When Rabbi Yehuda Teichtal first talked about his dream of building Germany’s biggest Jewish educational and cultural complex since the Holocaust, most people who heard about the plan were sceptical, Euronews.Culture reports.
Five years after the groundbreaking, Teichtal's dream comes true on Sunday, as the Pears Jewish Campus opens its doors in the German capital’s Wilmersdorf neighbourhood.
A Berlin rabbi and head of the local Chabad community, he beams as he steps onto the seventh-floor balcony of the new curved, blue-tiled building, overlooking a campus amphitheatre, garden, playground and a plot that will eventually become a sports field.
“We’re changing the narrative about Jews in Germany,” Teichtal said earlier this week.
“Too often people only think about the Holocaust and antisemitism when it comes to Jews in Germany,” the 51-year-old rabbi said. “Our Jewish campus is about the future, it’s about joy, about studying and living together.”
The campus' construction was paid for by the federal and state governments, private companies, foundations and donations. It's designed to cater not only to Jews, but also members of other religions, Teichtal said.
The Chabad community’s 550 kindergarten, elementary and high school students who are currently spread out in different buildings across the city, will all move to the campus when the new school year begins.
Jessica Kalmanovich, a mother of a 6-year-old daughter and 3-year-old son who attend Chabad’s elementary school and kindergarten in different neighbourhoods of the city, said her family can’t wait for the campus to open.
“Every morning, when we drive by the campus, my son asks me, ’When is my kindergarten in the blue building finally ready for me to start going there?’” she said.

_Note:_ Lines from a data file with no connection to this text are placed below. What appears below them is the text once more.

Monoclinic MnZn2Bi2O8 from first principles

The starting structure is that of Mg2MnP2O8 (P21/c), with P replaced by Bi, and Mg replaced by Zn.

VASP relaxed the atoms and the lattice in PBE+U, with PBE PAW potentials (O, Mn_pv, Zn, Bi), a 520 eV cutoff, Gaussian smearing of 0.05 eV, U = 3.9 eV on Mn d and 4×3×3 k-points along the computed cell's own vectors. r2SCAN was run once at that geometry, with no U, from the same starting spins. The spins are collinear and spin–orbit coupling is left out, so no moment has an orbital part. An atom's moment is the part within a sphere round it, so the atoms' moments needn't add up to the cell's. In a test, such moments on V to Ni lay typically 0.2 to 0.4 μB from measured ordered moments. In a test, a search of spin orders like the one below ended with antiparallel spins for three in four known antiferromagnets, and with parallel ones for seven in eight ferromagnets.

Computing times, on virtual CPUs of a shared Intel Xeon server
Method | k-points | Work | Runs | Total CPU time
PBE+U (VASP) | 4×3×3 | 1 cell of 26 atoms, relaxed | 6 | 4.1 h
r2SCAN (VASP) | 4×3×3 | 1 cell of 26 atoms, fixed geometry | 1 | 2.6 h
A total includes any relaxation, mostly from another method's geometry, and further runs for band edges, spin states, other properties or references, whose cells and meshes can differ.

A machine-learned potential finds that the relaxed structure, once disturbed, distorts and gains about 38 meV per atom or more. The atoms moved far, or the cell changed much in shape, as it relaxed. So its bonds may not be those of the starting structure. In a metal, r2SCAN tends to overstate moments. The PBE+U formation energy is against the pure elements, each relaxed by the same method but with no U on Mn. It includes the fitted corrections of Wang et al. (2021) that the Materials Project uses: −0.687 eV for each O and −1.668 eV for each Mn. In a test on known compounds, such values lay typically 0.05 eV per atom from measured enthalpies, and over 0.18 in one case of ten. It doesn't show whether the crystal is stable against other compounds.

The crystal is monoclinic (P21/c). Its 26-atom cell in fractional coordinates:
a, b, c = 6.16, 8.15, 8.448 Å; α, β, γ = 90°, 118°, 90°
O 0.7385 0.6532 0.0019
O 0.7385 0.8468 0.5019
O 0.2616 0.3468 0.9981
O 0.2616 0.1532 0.4981
O 0.199 0.6958 0.0631
O 0.199 0.8042 0.5631
O 0.801 0.3042 0.9369
O 0.801 0.1958 0.4369
O 0.8637 0.9406 0.2539
O 0.8637 0.5594 0.7539
O 0.1363 0.0594 0.7461
O 0.1363 0.4406 0.2461
O 0.7301 0.5266 0.3624
O 0.7301 0.9734 0.8624
O 0.2699 0.4734 0.6376
O 0.2699 0.0266 0.1376
Mn 0 0.5 0
Mn 0 0 0.5
Zn 0.0046 0.6318 0.6042
Zn 0.0046 0.8682 0.1042
Zn 0.9954 0.3682 0.3958
Zn 0.9954 0.1318 0.8958
Bi 0.5935 0.7407 0.2049
Bi 0.5935 0.7593 0.7049
Bi 0.4065 0.2593 0.7951
Bi 0.4065 0.2407 0.2951

Spin moments in μB, in the same order of atoms:
PBE+U: −0.09 −0.09 −0.09 −0.09 −0.08 −0.08 −0.08 −0.08 −0.06 −0.06 −0.06 −0.06 −0.04 −0.04 −0.04 −0.04 3.25 3.25 0.00 0.00 0.00 0.00 −0.01 −0.01 −0.01 −0.01
r2SCAN: −0.16 −0.16 −0.16 −0.16 −0.21 −0.21 −0.21 −0.21 −0.21 −0.21 −0.21 −0.21 −0.14 −0.14 −0.14 −0.14 2.85 2.85 −0.01 −0.01 −0.01 −0.01 −0.07 −0.07 −0.07 −0.07

Property | Method and value
Net spin moment of the 26-atom cell | PBE+U gives 5.42 μB, r2SCAN gives 2.29 μB
Formation energy | PBE+U gives −1.502 eV/atom
Volume | PBE+U gives 14.40 Å³ per atom

In PBE+U the state given has parallel spins, and no gap or one of under 0.1 eV. Its spins started with sizes of 5 μB on Mn. The crystal was first relaxed from a start with parallel spins, and one other pattern of signs was then tried at that geometry. The first state is the one given. The other had antiparallel spins that cancel, and lay within 1 meV per atom of Mn of it, above or below. So small a difference leaves the true order open. The relaxation kept the symmetry of the atoms and their starting spins. Any distortions of under 0.02 Å were then averaged out. r2SCAN reached another spin state than PBE+U did.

The 31-year-old, born in Kazakhstan before arriving in Germany as an infant, called the new campus “a milestone” for Jews in Berlin.
“We will be very visible as Jews in Berlin but at the same time feel protected,” she added.
A "happy place," not "ghetto"
Unlike many other Jewish institutions in Germany that are hidden behind walls for fear of possible antisemitic attacks, the new campus has a glass fence around it.
It is connected to the synagogue and community centre that have been operated for many years by Chabad, an Orthodox Jewish Hasidic movement.
“We didn’t want this to feel like a ghetto,” Teichtal said. “We want this to be a happy place, an open house.”
When Teichtal, who grew up in Brooklyn, New York, was asked to go to Germany 27 years ago to revive Jewish life there, he had mixed feelings.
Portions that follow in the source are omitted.